ALEXANDRIA, Va. – A former D.C. Metro Police officer who embraced both neo-Nazi and radical Islamist ideology was found guilty Monday of attempting to provide material support to ISIS and two counts of obstruction of justice.
Nicholas Young, 36, is scheduled to be sentenced in February. He could face up to 60 years in prison.
Evidence and testimony presented during last week's five-day trial showed Young supported both Nazism and Islamist terrorism – ideologies which share hatred for Jews.
The alliance between Nazism and Islamist terrorism against Jews is "based on the idea that the enemy of my enemy is my friend," testified expert witness Daveed Gartenstein-Ross. People are drawn to neo-Nazism and militant Islam for similar reasons, and "once you succumb to one of those ideologies, you become more prone to succumbing to the other ideology."
The verdict marks another failed attempt to blame federal law enforcement officials for entrapping an otherwise innocent man. To convict Young, jurors had to be convinced that he was predisposed to support ISIS before encountering any FBI informants, including those who served as prosecution witnesses.

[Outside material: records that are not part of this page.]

DFT results

Task: estimate the DFT-r2SCAN result for RbGeBr2I (P4/mmm) (at a pressure of 4 GPa).
Answer: V/N 31.4 A^3/atom

Q: What does DFT-PBEsol give for TiTaWCo9 (P3m1)?
A: The V/N is 11.2 A^3/atom.

Task: estimate the DFT-PBEsol result for TaW (Cmmm).
Answer: V/N 16.5 A^3/atom

Q: What does DFT-PBEsol give for PdAuSn8 (C222) (+1.5% (001) biaxial strain)?
A: The V/N is 24.6 A^3/atom.

Q: What does DFT-PBE give for La2Co2Al (P4/mbm)?
A: The V/N is 20.9 A^3/atom.

Task: estimate the DFT-PBE result for rutile TiO2 (P42/mnm) (at 4.5 GPa).
Answer: V/N 10.5 A^3/atom
In experiments on TiO2 (P42/mnm) at ambient pressure, the volume is 10.41 Å³/atom (diffraction).

Task: estimate the MACE-MPA-0 (machine-learned potential) result for cubic CuRh2O4.
Answer: V/N 11.4 A^3/atom
Measurements on CuRh2O4 (I41/amd) find a volume of 10.76 Å³/atom (295 K, diffraction).

Task: estimate the PET-MAD-S 1.6 (machine-learned potential) result for Ti8CN3 (C222) (+2% (001) biaxial strain).
Answer: V/N 13.1 A^3/atom

Q: What does DFT-PBE give for GeSe (Ibam) (at 2 GPa)?
A: The V/N is 23.5 A^3/atom.
Measurements on GeSe (Pnma) at ambient pressure find a volume of 22.91 Å³/atom (diffraction).

Task: estimate the PET-OMAD-S (machine-learned potential) result for ZnPbPAs (P3m1).
Answer: V/N 24.7 A^3/atom

Task: estimate the DFT-r2SCAN result for awaruite (Ni3Fe).
Answer: V/N 10.8 A^3/atom
As measured, Ni3Fe (Pm-3m) has a volume of 11.14 Å³/atom (diffraction).

Q: What does SevenNet-0 (machine-learned potential) give for SnGe6Pb (P3m1)?
A: The V/N is 27.9 A^3/atom.

Q: What does MACE-MPA-0 (machine-learned potential) give for SrCaPb2O6 (P4/mmm)?
A: The V/N is 15.5 A^3/atom.

Task: estimate the DFT-r2SCAN result for La3NbO7 (Cmcm).
Answer: V/N 14.9 A^3/atom
Measurements on it find a volume of 15.01 Å³/atom (diffraction).

Task: estimate the DFT-PBE result for W2MoO9 (Cmmm) (ε_[100] = -2%, uniaxial).
Answer: V/N 15.1 A^3/atom

Q: What does PBEsol+U give for Ba3Ti2SnO9 (Cmmm) (at a pressure of 5 GPa)?
A: The V/N is 12.9 A^3/atom.

Q: What does DFT-r2SCAN give for B1 yttrium monotelluride?
A: The V/N is 29.2 A^3/atom.
Measurements on it find a volume of 28.57 Å³/atom (diffraction).

Q: What does GFN1-xTB (tight binding) give for Ge7C (C2/m)?
A: The V/N is 21.2 A^3/atom.

Task: estimate the DFT-r2SCAN result for KAlRu2O6 (Imm2) (-0.5% biaxial strain in the (001) plane).
Answer: V/N 10.7 A^3/atom

Q: What does MACE-MPA-0 (machine-learned potential) give for BaSrBi4O12 (P2/m)?
A: The V/N is 17.7 A^3/atom.

Task: estimate the DFT-r2SCAN result for Y4As2Se3 (P-6m2).
Answer: V/N 27.7 A^3/atom

Q: What does DFT (LDA) give for In2TeSe (R3m)?
A: The V/N is 31.0 A^3/atom.

Task: estimate the CHGNet 0.3.0 (machine-learned potential) result for Mg3VO4 (Pm-3m).
Answer: V/N 10.0 A^3/atom

Q: What does DFT-PBE give for PdNi2 (Immm) (ferromagnetic configuration)?
A: The V/N is 12.5 A^3/atom.

Task: estimate the PBE+D3 result for InGaSe2 (R3m).
Answer: V/N 27.5 A^3/atom

Task: estimate the DFT-PBE result for TaSiCSn (Pmm2).
Answer: V/N 17.1 A^3/atom

Task: estimate the PBE+D3(BJ) result for HfSSe (P2/m) (+0.5% uniaxial strain along [001]).
Answer: V/N 23.0 A^3/atom

Task: estimate the DFT-PBE result for fluorite-type PtSn2 (Fm-3m) (-0.8% (001) biaxial strain).
Answer: V/N 23.7 A^3/atom
Measurements on unstrained PtSn2 (Fm-3m) find a volume of 22.25 Å³/atom (diffraction).

Task: estimate the DFT-PBEsol result for Cd2SSe (P3m1) (ε_[0001] = +1.5%, uniaxial).
Answer: V/N 26.4 A^3/atom

Q: What does PET-OMat-S (machine-learned potential) give for KLaPt2Sb2 (Pmm2)?
A: The V/N is 27.1 A^3/atom.

Q: What does SevenNet-l3i5 (machine-learned potential) give for WMoCuAl5 (P4/mmm) (-1.5% biaxial strain in the (110) plane)?
A: The V/N is 14.5 A^3/atom.

Q: What does DFT-PBEsol give for NbSiC2 (P3m1) (ε_[1-100] = +1.5%, uniaxial)?
A: The V/N is 12.2 A^3/atom.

DFT results

We ran r2SCAN+rVV10 on (0001)-oriented WZ Al₀.₆₇Sc₀.₃₃N between two shorted SrRuO₃(001) electrodes terminated by RuO₂ planes (8 cation planes thick, ordered alloy with zigzag chains of the rarer cation, cubic perovskite SrRuO3 strained to fit the film, single domain, at the interface that the polarization points away from) (remark: not checked against measurements; the electrode is strained by up to 6.2%; an electrode reconstructed; an interface reacted) and found that its areal number density of film Sc to electrode Sr contacts is 1.2 per nm², its length of the shortest contact between scandium in the film and strontium in the electrode is 3.74 Å and its average Sc(film)–Sr(electrode) bond length is 3.74 Å.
First-principles data

- KAuCl2 [C2/m]: HISS+SOC computed direct band gap 5.797 eV
- Ba4AsBr5 [Immm]: r2SCAN+rVV10 computed band gap Eg 1.73 eV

Young's home and computer were littered with Nazi paraphernalia and radical Islamist material, some of it more than a decade old. That includes several pictures of Young and his associates in SS uniforms in front of a Nazi flag, a framed photo of Adolf Hitler, electronic copies of The Book of Jihad and issues of al-Qaida's Inspire Magazine. A 2006 photo showed Young seated in traditional Islamic garb holding a gun across his lap.
The obstruction counts stem from lies he told federal agents about a close associate who he believed had traveled to Syria to join ISIS. He also sent a text message meant to mislead investigators into thinking the friend went to Turkey instead of Syria. The associate was a government informant, and Young tried to give him gift card codes to help ISIS recruit new members from the West.
"Nicholas Young swore an oath to protect and defend, and instead violated the public's trust by attempting to support ISIS," said Dana J. Boente, U.S. Attorney for the Eastern District of Virginia.
Young's friends included radical Islamists – some of whom were later sentenced to long prison terms for plotting terror attacks and providing support to al-Qaida and Somalia's al Shabaab.
Young's co-worker, former Metro Transit Police Officer Joanne Dill, testified, "[h]e believed in the caliphate and thought it was a good thing for that part of the world."
He told an informant about his desire to obtain a slave. "You can measure someone's predisposition even from the way they act now. A police officer in Washington, D.C., says I want a slave," Assistant U.S. Attorney Gordon Kromberg told jurors Friday.